##### EXTRACTED TEXT

By Biko Agozino
The massacre in a Christchurch Mosque raises doubt about the
applicability of the theory by Martin Luther King Jr. that injustice
anywhere is a threat to justice everywhere. White supremacists have been
reported celebrating the shooter as a hero while the shooter hailed Donald
Trump as a hero of white nationalism. Perhaps, white supremacist terrorism is
an exception to the universalistic Ubuntu thesis of Desmond
Tutu which states that I am because we are. Chinua Achebe
also saw postcolonial genocide as a contradiction of African traditional preference
for tolerance of difference.
On further reflection, however, it is clear that
racist-imperialist-patriarchal violence has repercussions that are felt by all
across the world, though not in equal proportions. The white supremacist
terrorist travelled from Australia to go and commit the massacre in New Zealand
and so it may be a good idea to look at conditions in Australia that may have produced
that level of hatred and intolerance and how the repercussions are felt by all to
different extents.
In June 2018, media reports indicated that Australian troops
in Afghanistan displayed
a Nazi flag on their tank and collected killings as trophies. The terrorist
shooter in Christchurch may be the same age as the Australian troops who
identified with Nazism and could admire them. Officials were reported as saying
that such white supremacist ideologies were not consistent with Australia. But
indigenous peoples in Australia say that they have been at the receiving end of
such genocidal
white supremacist violence institutionalized by the settler colonial state
and supported by individual genocidists for centuries.

##########

Please state the month and year in which, according to the article on the Christchurch mosque massacre, media reports indicated that Australian troops in Afghanistan had displayed a Nazi flag on their tank.

##### GIVEN INFORMATION

LaOI on BiBrTe was studied in r2SCAN+rVV10, where its binding energy between the layers equals 10.2 meV/Å^2, its van der Waals gap equals 3.80 Å and its interfacial dipole step ΔV equals -0.0640 eV.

Formula  System  Theory  Remark  Result
an isolated pair of neutral O and Pd atoms  lowest electronic state found, spin-unrestricted  scalar-relativistic r²SCAN  -  number of unpaired electrons (nα − nβ) at r = 0.2 Å 2; number of unpaired electrons (nα − nβ) at r = 0.25 Å 2; number of unpaired electrons (nα − nβ) at r = 0.3 Å 2; number of unpaired electrons (nα − nβ) at r = 0.35 Å 2; number of unpaired electrons (nα − nβ) at r = 0.4 Å 2; number of unpaired electrons (nα − nβ) at r = 0.45 Å 2
isolated neutral Ca–Ta atom pair  lowest electronic state found, spin-unrestricted  scalar-relativistic CCSD(T)  unlike r2SCAN's  number of unpaired electrons (nα − nβ) at r = 1.6 Å 1; number of unpaired electrons (nα − nβ) at r = 1.8 Å 1; number of unpaired electrons (nα − nβ) at r = 2 Å 1
an isolated pair of neutral N and Ca atoms  lowest electronic state found, spin-unrestricted  scalar-relativistic r²SCAN  the basis may hold a barely bound electron too tightly  number of unpaired electrons (nα − nβ) at r = 0.5 Å 1
isolated neutral S–V atom pair  lowest electronic state found, spin-unrestricted  scalar-relativistic ωB97M-V  unlike r2SCAN's  number of unpaired electrons (nα − nβ) at r = 0.2 Å 1; number of unpaired electrons (nα − nβ) at r = 1 Å 3; number of unpaired electrons (nα − nβ) at r = 1.1 Å 3; number of unpaired electrons (nα − nβ) at r = 1.3 Å 1; number of unpaired electrons (nα − nβ) at r = 1.4 Å 1; number of unpaired electrons (nα − nβ) at r = 1.5 Å 1
isolated neutral Mg–Lu atom pair  lowest electronic state found, spin-unrestricted  scalar-relativistic LDA  unlike r2SCAN's  number of unpaired electrons (nα − nβ) at r = 0.9 Å 1; number of unpaired electrons (nα − nβ) at r = 2 Å 3; number of unpaired electrons (nα − nβ) at r = 2.2 Å 3; number of unpaired electrons (nα − nβ) at r = 2.4 Å 1
isolated neutral Si–V atom pair  lowest electronic state found, spin-unrestricted  scalar-relativistic r²SCAN  -  number of unpaired electrons (nα − nβ) at r = 1.1 Å 3; number of unpaired electrons (nα − nβ) at r = 1.2 Å 3; number of unpaired electrons (nα − nβ) at r = 1.3 Å 3; number of unpaired electrons (nα − nβ) at r = 1.4 Å 3; number of unpaired electrons (nα − nβ) at r = 1.5 Å 3; number of unpaired electrons (nα − nβ) at r = 1.6 Å 3
isolated neutral He–Mo atom pair  lowest electronic state found, spin-unrestricted  scalar-relativistic r²SCAN  -  number of unpaired electrons (nα − nβ) at r = 1.3 Å 4; number of unpaired electrons (nα − nβ) at r = 1.4 Å 6; number of unpaired electrons (nα − nβ) at r = 1.5 Å 6; number of unpaired electrons (nα − nβ) at r = 1.6 Å 6; number of unpaired electrons (nα − nβ) at r = 1.8 Å 6; number of unpaired electrons (nα − nβ) at r = 2 Å 6
isolated neutral Al–Nb atom pair  lowest electronic state found, spin-unrestricted  scalar-relativistic LDA  unlike r2SCAN's  number of unpaired electrons (nα − nβ) at r = 2 Å 4
isolated neutral Ne–Tl atom pair  lowest electronic state found, spin-unrestricted  scalar-relativistic Hartree-Fock  unlike r2SCAN's  number of unpaired electrons (nα − nβ) at r = 0.7 Å 3; number of unpaired electrons (nα − nβ) at r = 0.8 Å 3
isolated neutral Be–Mn atom pair  lowest electronic state found, spin-unrestricted  scalar-relativistic Hartree-Fock  unlike r2SCAN's  number of unpaired electrons (nα − nβ) at r = 0.5 Å 3; number of unpaired electrons (nα − nβ) at r = 0.6 Å 3; number of unpaired electrons (nα − nβ) at r = 0.7 Å 3; number of unpaired electrons (nα − nβ) at r = 0.8 Å 3; number of unpaired electrons (nα − nβ) at r = 2 Å 7; number of unpaired electrons (nα − nβ) at r = 2.2 Å 7
isolated neutral Ca–Cs atom pair  lowest electronic state found, spin-unrestricted  scalar-relativistic LDA  unlike r2SCAN's  number of unpaired electrons (nα − nβ) at r = 0.3 Å 3; number of unpaired electrons (nα − nβ) at r = 1 Å 1; number of unpaired electrons (nα − nβ) at r = 1.4 Å 1
isolated neutral Mn–Sr atom pair  lowest electronic state found, spin-unrestricted  scalar-relativistic PBE0  unlike r2SCAN's  number of unpaired electrons (nα − nβ) at r = 1.5 Å 3; number of unpaired electrons (nα − nβ) at r = 2.4 Å 5
isolated neutral P–Cr atom pair  lowest electronic state found, spin-unrestricted  scalar-relativistic Hartree-Fock  unlike r2SCAN's  number of unpaired electrons (nα − nβ) at r = 1.4 Å 5
an isolated pair of neutral Se and Hf atoms  lowest electronic state found, spin-unrestricted  scalar-relativistic LDA  unlike r2SCAN's  number of unpaired electrons (nα − nβ) at r = 0.9 Å 0.00; number of unpaired electrons (nα − nβ) at r = 1.3 Å 2; number of unpaired electrons (nα − nβ) at r = 1.4 Å 0.00
isolated neutral K–Ta atom pair  lowest electronic state found, spin-unrestricted  scalar-relativistic r²SCAN  -  number of unpaired electrons (nα − nβ) at r = 2.2 Å 4; number of unpaired electrons (nα − nβ) at r = 2.4 Å 4; number of unpaired electrons (nα − nβ) at r = 2.6 Å 4; number of unpaired electrons (nα − nβ) at r = 2.8 Å 4
isolated neutral Ni–Ba atom pair  lowest electronic state found, spin-unrestricted  scalar-relativistic ωB97M-V  unlike r2SCAN's  number of unpaired electrons (nα − nβ) at r = 0.6 Å 2
isolated neutral Cr–Br atom pair  lowest electronic state found, spin-unrestricted  scalar-relativistic ωB97M-V  unlike r2SCAN's  number of unpaired electrons (nα − nβ) at r = 1.2 Å 3; number of unpaired electrons (nα − nβ) at r = 1.3 Å 3; number of unpaired electrons (nα − nβ) at r = 1.4 Å 3; number of unpaired electrons (nα − nβ) at r = 1.5 Å 3
isolated neutral Co–Mo atom pair  lowest electronic state found, spin-unrestricted  scalar-relativistic MP2  unlike r2SCAN's  number of unpaired electrons (nα − nβ) at r = 0.6 Å 3; number of unpaired electrons (nα − nβ) at r = 1.4 Å 1; number of unpaired electrons (nα − nβ) at r = 1.5 Å 1; number of unpaired electrons (nα − nβ) at r = 1.6 Å 1
an isolated pair of neutral Si and Ar atoms  lowest electronic state found, spin-unrestricted  scalar-relativistic r²SCAN  -  number of unpaired electrons (nα − nβ) at r = 1.5 Å 2; number of unpaired electrons (nα − nβ) at r = 1.6 Å 2; number of unpaired electrons (nα − nβ) at r = 1.8 Å 2; number of unpaired electrons (nα − nβ) at r = 2 Å 2; number of unpaired electrons (nα − nβ) at r = 2.2 Å 2; number of unpaired electrons (nα − nβ) at r = 2.4 Å 2
isolated neutral Be–Fe atom pair  lowest electronic state found, spin-unrestricted  scalar-relativistic r²SCAN  -  number of unpaired electrons (nα − nβ) at r = 0.8 Å 2; number of unpaired electrons (nα − nβ) at r = 0.9 Å 2; number of unpaired electrons (nα − nβ) at r = 1 Å 2; number of unpaired electrons (nα − nβ) at r = 1.1 Å 2; number of unpaired electrons (nα − nβ) at r = 1.2 Å 2; number of unpaired electrons (nα − nβ) at r = 1.8 Å 4
isolated neutral F–Br atom pair  lowest electronic state found, spin-unrestricted  scalar-relativistic r²SCAN  -  number of unpaired electrons (nα − nβ) at r = 1.1 Å 0.00; number of unpaired electrons (nα − nβ) at r = 1.2 Å 0.00; number of unpaired electrons (nα − nβ) at r = 1.3 Å 0.00; number of unpaired electrons (nα − nβ) at r = 1.4 Å 0.00; number of unpaired electrons (nα − nβ) at r = 1.5 Å 0.00; number of unpaired electrons (nα − nβ) at r = 1.6 Å 0.00
an isolated pair of neutral Sb and Ir atoms  lowest electronic state found, spin-unrestricted  scalar-relativistic LDA  unlike r2SCAN's  number of unpaired electrons (nα − nβ) at r = 0.6 Å 2
Sr + Sr system (two neutral atoms in free space)  lowest electronic state found, spin-unrestricted  scalar-relativistic r²SCAN  spin-contaminated, so the true ground state's may differ  number of unpaired electrons (nα − nβ) at r = 3.5 Å 0.00
isolated neutral Nb–Pt atom pair  lowest electronic state found, spin-unrestricted  scalar-relativistic r²SCAN  -  number of unpaired electrons (nα − nβ) at r = 1.4 Å 3; number of unpaired electrons (nα − nβ) at r = 1.5 Å 3; number of unpaired electrons (nα − nβ) at r = 1.6 Å 3; number of unpaired electrons (nα − nβ) at r = 1.8 Å 3; number of unpaired electrons (nα − nβ) at r = 2 Å 3
isolated neutral Nb–Au atom pair  lowest electronic state found, spin-unrestricted  scalar-relativistic r²SCAN  -  number of unpaired electrons (nα − nβ) at r = 0.35 Å 2; number of unpaired electrons (nα − nβ) at r = 0.4 Å 2; number of unpaired electrons (nα − nβ) at r = 0.45 Å 2; number of unpaired electrons (nα − nβ) at r = 0.5 Å 4; number of unpaired electrons (nα − nβ) at r = 0.6 Å 4; number of unpaired electrons (nα − nβ) at r = 0.7 Å 4
isolated neutral Ti–Mn atom pair  lowest electronic state found, spin-unrestricted  scalar-relativistic r²SCAN  -  number of unpaired electrons (nα − nβ) at r = 1.1 Å 1; number of unpaired electrons (nα − nβ) at r = 1.2 Å 1; number of unpaired electrons (nα − nβ) at r = 1.3 Å 1; number of unpaired electrons (nα − nβ) at r = 1.4 Å 1; number of unpaired electrons (nα − nβ) at r = 1.5 Å 1
isolated neutral Ru–Os atom pair  lowest electronic state found, spin-unrestricted  scalar-relativistic MP2  unlike r2SCAN's  number of unpaired electrons (nα − nβ) at r = 1.6 Å 0.00; number of unpaired electrons (nα − nβ) at r = 1.8 Å 0.00; number of unpaired electrons (nα − nβ) at r = 2 Å 0.00
isolated neutral N–Xe atom pair  lowest electronic state found, spin-unrestricted  scalar-relativistic r²SCAN  -  number of unpaired electrons (nα − nβ) at r = 3 Å 3; number of unpaired electrons (nα − nβ) at r = 3.25 Å 3
an isolated pair of neutral He and Se atoms  lowest electronic state found, spin-unrestricted  scalar-relativistic r²SCAN  -  number of unpaired electrons (nα − nβ) at r = 0.7 Å 0.00; number of unpaired electrons (nα − nβ) at r = 0.8 Å 0.00; number of unpaired electrons (nα − nβ) at r = 0.9 Å 0.00; number of unpaired electrons (nα − nβ) at r = 1 Å 0.00; number of unpaired electrons (nα − nβ) at r = 1.1 Å 0.00; number of unpaired electrons (nα − nβ) at r = 1.2 Å 0.00
isolated neutral B–Ta atom pair  lowest electronic state found, spin-unrestricted  scalar-relativistic MP2  less sure, as one determinant describes the pair poorly; unlike r2SCAN's  number of unpaired electrons (nα − nβ) at r = 1.3 Å 0.00; number of unpaired electrons (nα − nβ) at r = 1.4 Å 0.00
isolated neutral Xe–Os atom pair  lowest electronic state found, spin-unrestricted  scalar-relativistic r²SCAN  -  number of unpaired electrons (nα − nβ) at r = 1.5 Å 2; number of unpaired electrons (nα − nβ) at r = 1.6 Å 2; number of unpaired electrons (nα − nβ) at r = 1.8 Å 2; number of unpaired electrons (nα − nβ) at r = 2 Å 2; number of unpaired electrons (nα − nβ) at r = 2.4 Å 4; number of unpaired electrons (nα − nβ) at r = 2.6 Å 4
isolated neutral O–Rh atom pair  lowest electronic state found, spin-unrestricted  scalar-relativistic r²SCAN  -  number of unpaired electrons (nα − nβ) at r = 0.45 Å 3; number of unpaired electrons (nα − nβ) at r = 0.5 Å 3; number of unpaired electrons (nα − nβ) at r = 0.6 Å 1; number of unpaired electrons (nα − nβ) at r = 0.7 Å 1; number of unpaired electrons (nα − nβ) at r = 0.8 Å 1; number of unpaired electrons (nα − nβ) at r = 0.9 Å 1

##########

» **ANSWER SECTION**
June 2018